Tokyo: Rokurinsha | Tokyo Station

Overnight, the weather took a turn for the worse. Weather hovering just above freezing, with heavy rains and gusty winds, this was the dark side of winter that nobody tells you about. My final full day in Tokyo wasn’t looking good but nevertheless, I had a bloody good motivation to commute in this terrible weather – shopping.

I couldn’t stomach just having Keisuke at the legendary Tokyo Ramen Street. It was certainly unfortunate that my travels did not include commuting through Tokyo station more often, so I decided to return and queue for the chain with consistently the longest queues – Rokurinsha. To battle the queues, I thought I’d skip breakfast and reach the area at eleven, but being still unfamiliar with the labyrinth that is Tokyo station, I only managed to join the queue forty-five minutes later at which point, the queues were already snaking. Unwilling to give up sampling arguably Tokyo’s best ramen, I plugged in my earphones, turned my music up, and joined the queue… It was nearly one when I got in. Like most low to mid-ranged eateries, you make payment first through a machine, where you select your dish and toppings you might wish to add. It spits out a small slip which you hand to the staff who show you your seat. It’s a small claustrophobia-inducing space, but then again, you’re supposed to come in, eat and go.

Rokurinsha only sells tsukemen, which is cold ramen served alongside a hot concentrated broth to dip the noodles in. Originally a seasonal summer’s dish, tsukemen seems to be gaining year-round popularity in Tokyo. My first ten or so slurps are just pure heaven. The soup is rich and meaty, and has been boiled with a concoction of various ingredients including, but not limited to pork, fish, vegetables into what looks like liquid gold. The noodles are slightly thicker than regular ramen, and it’s almost a ramen-soba lovechild which combines the best of both worlds – it has the spring and tangy texture of ramen, and goes down smoothly like udon. This, is by far, the best ramen I’ve ever had. But everything suddenly goes awry. After what seems like a long time, I’m acutely aware I’m less than a third through. The “mountain” of noodles stood seemingly untouched by my efforts to gnaw through it. At some point, it became a real struggle – it was the toughest food challenge I’ve ever faced. Filled with gratitude and appreciation towards these ramen masterchefs, giving up and going never crossed my mind. By now, all of the people who entered the same time as I did had finished their bowls, and left already. I continue to chow down… until delirium had set in, but I do eventually wipe the bowl clean – bloated and feeling queasy.

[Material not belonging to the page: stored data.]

First-principles data

[PBEsol+DMFT] HfCr3Ge2 (space group P63/mmc, No. 194): largest paramagnetic-state d-shell local moment at long times = 1.097 Bohr magnetons, highest instantaneous on-site magnetic moment of the d electrons = 2.255 Bohr magnetons
[LDA] SnGe3 (space group C2), (100) surface, 16.7 Å film, hydrogen-capped: E_vac − E_VBM = 4.31 eV
[PET-OMAD-S (machine-learned potential)] BaMgGe (space group P4/nmm, No. 129): elastic stiffness c44 = 17.35 GPa, Poisson's ratio (Voigt–Reuss–Hill average) = 0.216, speed of sound (longitudinal, polycrystalline) = 3.651 km/s, polycrystalline transverse sound velocity = 2.197 km/s, elastic Debye temperature θD = 238.5 K
[r²SCAN+rVV10] TiZrTaSe6 (space group R3, No. 146): electronic density of states near the Fermi level (within about 0.2 eV) = 0.414 states/eV per atom
[GGA-PBEsol] AgZnCdAlS4 (space group I-4): speed of sound (longitudinal, polycrystalline) = 4.892 km/s, polycrystalline transverse sound velocity = 2.323 km/s, elastic Debye temperature θD = 280.9 K
[MACE-MPA-0 (machine-learned potential)] CaCuAu3Al8 (space group C2/m): enthalpy of formation = -0.31 eV per atom
[vdW-DF-cx] CaTlI3 (space group P21/m, No. 11), 2D form, 3-layer slab: E_vac − E_CBM = 2.58 eV
[optPBE-vdW] SrYSb (space group I4/mmm, No. 139), (001) surface, 8.6 Å slab: electron work function = 2.40 eV
[HSE06+D3(BJ)] VSn2Se6 (space group R-3, No. 148) (remark: not the ground state; doubtful): electronic density of states near the Fermi level (within about 0.2 eV) = 0.312 states/eV per atom
[HSE] NbPt7 (space group P-1, No. 2): electronic density of states near the Fermi level (within about 0.4 eV) = 0.551 states/eV per atom
[PET-OMAD-S (machine-learned potential)] Li2HPS4 (space group P1, No. 1): B0 = 22 GPa
[SevenNet-0 (machine-learned potential)] CdSn6ZnO8 (space group Pm, No. 6), neutral point defect V_O (site 6 of 8), vs. pure elements, 32 atoms/cell (remark: doubtful: it includes the strain energy of another functional's geometry): ΔEf = 2.56 eV
[r²SCAN+D3(BJ)] MoReS3Se (space group Cm, No. 8): lattice constant a = 12.67 Å, lattice constant b = 3.182 Å, cell length c = 5.531 Å, calculated density = 6.886 g/cc, average nearest-neighbor distance = 2.400 Å, lattice parameter β (conventional cell) = 98.39 °
[r²SCAN] Co7Cu (space group Fm-3m, No. 225), point defect Au_Cu, site fraction 1/4: substitution energy E_sub = 0.58 eV
[r²SCAN+rVV10] orthorhombic CsO4I (space group Pnma), (001) surface, 21.6 Å film: surface energy per unit area = 0.20 J/m^2
[r²SCAN-L] sudovikovite (PtSe2), point defect Rh_Pt, site fraction 1/9 (remark: doubtful: it includes the strain energy of another functional's geometry): substitution energy E_sub = -0.18 eV
[HSE12] BaIrGa2 (space group R-3m, No. 166), (11-20) surface, 4.3 Å slab: electron work function = 2.58 eV
[WC] Co3Ni (space group P-6m2, No. 187): electronic density of states near the Fermi level (within about 0.4 eV) = 1.012 states/eV per atom, spin polarization P close to the Fermi level = -57.23 %, maximum local spin moment = 1.668 Bohr magnetons
[rVV10] HfZrTiS6 (space group Cm, No. 8), 2D form, 2-layer slab: E_vac − E_CBM = 5.75 eV
[r²SCAN] HfZrAsP (space group P-6m2, No. 187), point defect Se_P, site fraction 1/8: lattice constant a = 3.754 Å, cell length c = 12.61 Å, average distance from the dopant site to its 6 nearest neighbors = 2.691 Å, relative change in volume per atom = 0.744 %
[LDA] CsRb3Cu2P2 (space group Pm), K substituting for Cs, 1 in 4: calculated widest band gap in the vicinity of the Fermi level = 0.872 eV, calculated HOMO-LUMO gap = 0.872 eV
[GGA-PBEsol] Sn2Ge2Si9C (space group Cm): polycrystalline transverse sound velocity = 3.730 km/s, elastic Debye temperature θD = 452.5 K
[GGA-PBEsol] Pb3CdSnTe5 (space group Cm, No. 8) (remark: doubtful: it relaxed to a cell whose proportions differ from the given one's by over 8%; without LO-TO splitting): top zone-centre optical mode = 130 cm^-1
[HSE] Sc3Mn2PdGe3 (space group Amm2, No. 38) (remark: not the ground state; doubtful: it includes the strain energy of another functional's geometry): enthalpy of formation = -0.74 eV per atom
Simulation summary

r²SCAN predicts that LaSi2NbO8 (I-4m2) has an elastic stiffness coefficient c33 of 449.2 GPa, an elastic stiffness coefficient c44 of 55.80 GPa, a ν_H of 0.336, a longitudinal sound velocity v_l (polycrystalline) of 7.607 km s⁻¹, a v_t (polycrystal) of 3.779 km s⁻¹ and a Debye temperature (elastic) of 553.7 K.
r²SCAN gives ordered Mg₀.₇₅Zn₀.₂₅O (P4/nmm, tetragonal) (-1.5% biaxial strain in the (001) plane) an a-axis lattice constant of 2.939 angstrom, a lattice parameter c of 17.06 angstrom, a crystallographic density D_x of 4.560 g cm⁻³, an average nearest-neighbor distance of 2.078 angstrom, a shortest center-to-vertex distance in the O coordination polyhedron of 2.078 angstrom and a distance from O to its farthest first-shell neighbor of 2.167 angstrom.
rVV10 gives Sc₂Cl₂I₃Br (P1, triclinic) a calculated E_gap of 1.91 eV.
OFR2 predicts that Ga4NPAs2 (Amm2) (remark: doubtful: it includes the strain energy of another functional's geometry) has a heat of formation of -0.27 eV per atom.
PBEsol gives Pd₂Mg₅Sr (Immm, orthorhombic) an incompressibility of 46 GPa.
Experiment gives TaInO4 (P2/c) a volume of 11.98 Å³/atom (diffraction). r²SCAN gives TaInO₄ (Cmmm, orthorhombic) a volume of 12.4 A^3/atom.
PET-OMAD-S (machine-learned potential) predicts that CuAgBa₂S₄ (P4/mmm, tetragonal) has an incompressibility of 55 GPa.
PBEsol gives Al₇Cu (P1̄, triclinic) a DOS within ~0.2 eV of E_F of 0.350 states/eV per atom.
PBEsol gives AgCuGa2 (I-4m2) an elastic stiffness coefficient c44 of 7.36 GPa, a direction-averaged Drude plasma frequency of 8.688 eV, a ħω_p,ab of 8.869 eV, a ħω_p,c of 8.315 eV, a direction-averaged ρλ of 7.337 10⁻¹⁶ Ω m² and a resistivity–mean free path product in the basal plane of 7.238 10⁻¹⁶ Ω m².
HSE06 gives PtSi4C4Sn (P3m1) (+1% biaxial strain in the (11-20) plane) a calculated E_gap of 0.00 eV.
PET-OMAD-S (machine-learned potential) gives SrBaN₂Cl (P1̄, triclinic) a VRH shear modulus G of 22.51 GPa, a Hill-averaged Young's modulus of 57.38 GPa, a highest Γ-point phonon frequency of the simulation cell of 1302 cm⁻¹, an energy of mixing ΔE_mix (reference states: Sr₂N₂Cl and Ba₂N₂Cl, both in space group C2/c) of 11.56 meV/atom, a ν_H of 0.274 and a longitudinal sound velocity v_l (polycrystalline) of 3.979 km s⁻¹.
PET-OMat-S (machine-learned potential) predicts that ordered Si₀.₄₃₇₅Ge₀.₅₆₂₅ (P3m1, trigonal) (+0.8% uniaxial strain along [0001]) has a total energy per atom referenced to zero strain of 0.642 meV/atom and a uniaxial normal stress (compression negative) of 1.204 GPa.
LDA gives Mg₂Hg₂Se₃Te (P4̄m2, tetragonal) an elastic stiffness coefficient c33 of 54.09 GPa, an elastic stiffness coefficient c44 of 21.71 GPa, a ν_H of 0.365, a longitudinal sound velocity v_l (polycrystalline) of 3.411 km s⁻¹, a v_t (polycrystal) of 1.571 km s⁻¹ and a Debye temperature (elastic) of 173.5 K.
EAM (force field) gives CuNiCo (P4mm, tetragonal) a lowest optical phonon frequency at Γ (imaginary shown as negative) of 99.45 cm⁻¹.
PET-OMat-S+D3(BJ) (machine-learned potential) predicts that Sc3GaN4 (I4/mmm) (at 5 GPa) has a volume of 10.7 A^3/atom.
HSE06 gives ordered CoGa₀.₅Al₀.₅ (P4/mmm, tetragonal) (remark: doubtful: it includes the strain energy of another functional's geometry) a heat of formation of -0.26 eV per atom.
In the lab, S (Fddd) at ambient pressure shows a band gap of 2.5 eV. AK13 predicts that S (Cmme, orthorhombic) (at 0.5 GPa) has a calculated E_gap of 1.71 eV.
PBEsol gives ZnPtBa (P6₃/mmc, hexagonal) a heat of formation of -0.61 eV per atom.
Experimentally, Bi2S3 (Pnma) has a smallest direct gap of 1.7 eV (electrodeposited film). HSE12 gives orthorhombic Bi₂S₃ a calculated minimum direct band gap of 2.289 eV.
HSE06 gives Tl₃TeI (C2/m, monoclinic) a calculated minimum direct band gap of 1.279 eV.
PBEsol predicts that α-Pt₂Si has a DOS within ~0.2 eV of E_F of 0.250 states/eV per atom, a mean carrier speed at the Fermi energy of 10.47 10⁵ m/s, a direction-averaged Drude plasma frequency of 7.283 eV, a ħω_p,ab of 6.086 eV, a ħω_p,c of 9.223 eV and a direction-averaged ρλ of 10.67 10⁻¹⁶ Ω m².
DD-r2SCANH predicts that RbCl₂F (P4/mmm, tetragonal) has a calculated minimum direct band gap of 5.892 eV.
HSE06 predicts that InAgHf (P6₃/mmc, hexagonal) has a DOS within ~0.2 eV of E_F of 0.525 states/eV per atom.
GW (G₀W₀@r2SCAN) predicts that GaZn₂AgTe₄ (I4̄2m, tetragonal) has a calculated minimum direct band gap of 1.851 eV.
rev-vdW-DF2 gives ZrWSe2Te2 (P2/m) a calculated E_gap of 0.00 eV.
SOGGA predicts that InPtZr (P6̄2m, hexagonal) has a heat of formation of -0.83 eV per atom.
PBEsol gives Ge₃TiO₈ (P2/m, monoclinic) a volume of 9.7 A^3/atom.
PET-OMat-S+D3(BJ) (machine-learned potential) predicts that Al₂Li₂S₃Se (C2, monoclinic) has a Debye temperature (elastic) of 363.8 K.
HSE06 gives AlZn₂CuLa (Imm2, orthorhombic) a DOS within ~0.2 eV of E_F of 0.571 states/eV per atom.
evGW@r2SCAN predicts that AlSiTe₃ (C2/m, monoclinic) (+1.5% biaxial strain in the (001) plane, other dimensions held) has a calculated minimum direct band gap of 2.081 eV.
optB88-vdW gives Zn₂Ni₂NbTi (P3̄m1, trigonal) (+2% uniaxial strain along [1-100]) a calculated E_gap of 0.00 eV.
PBEsol+D3(BJ) predicts that Ca₄As₂ClI (R3̄m, rhombohedral) has a m_h* (harmonic average over directions) of 0.531 m0.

Then, a Scrubs scratch record moment. The chef took my bowl away, and came back with a bowl filled with liquid. “Supa (soup)”, he says and pours a little of the citrus plum powder thing into it and gestured me to carry the bowl and drink it. Fearing the worst, perhaps an imminent verbal diarrhea, but unwilling to offend, I sip, and it was like an explosion. Like a burst of a thousand suns, the bloated stomach flattened and imploded, and I no longer felt “full”. He smiled, with a twinkle in his eyes, as he saw the amazement in my eyes.

Now, to shop, shop, shop till I drop.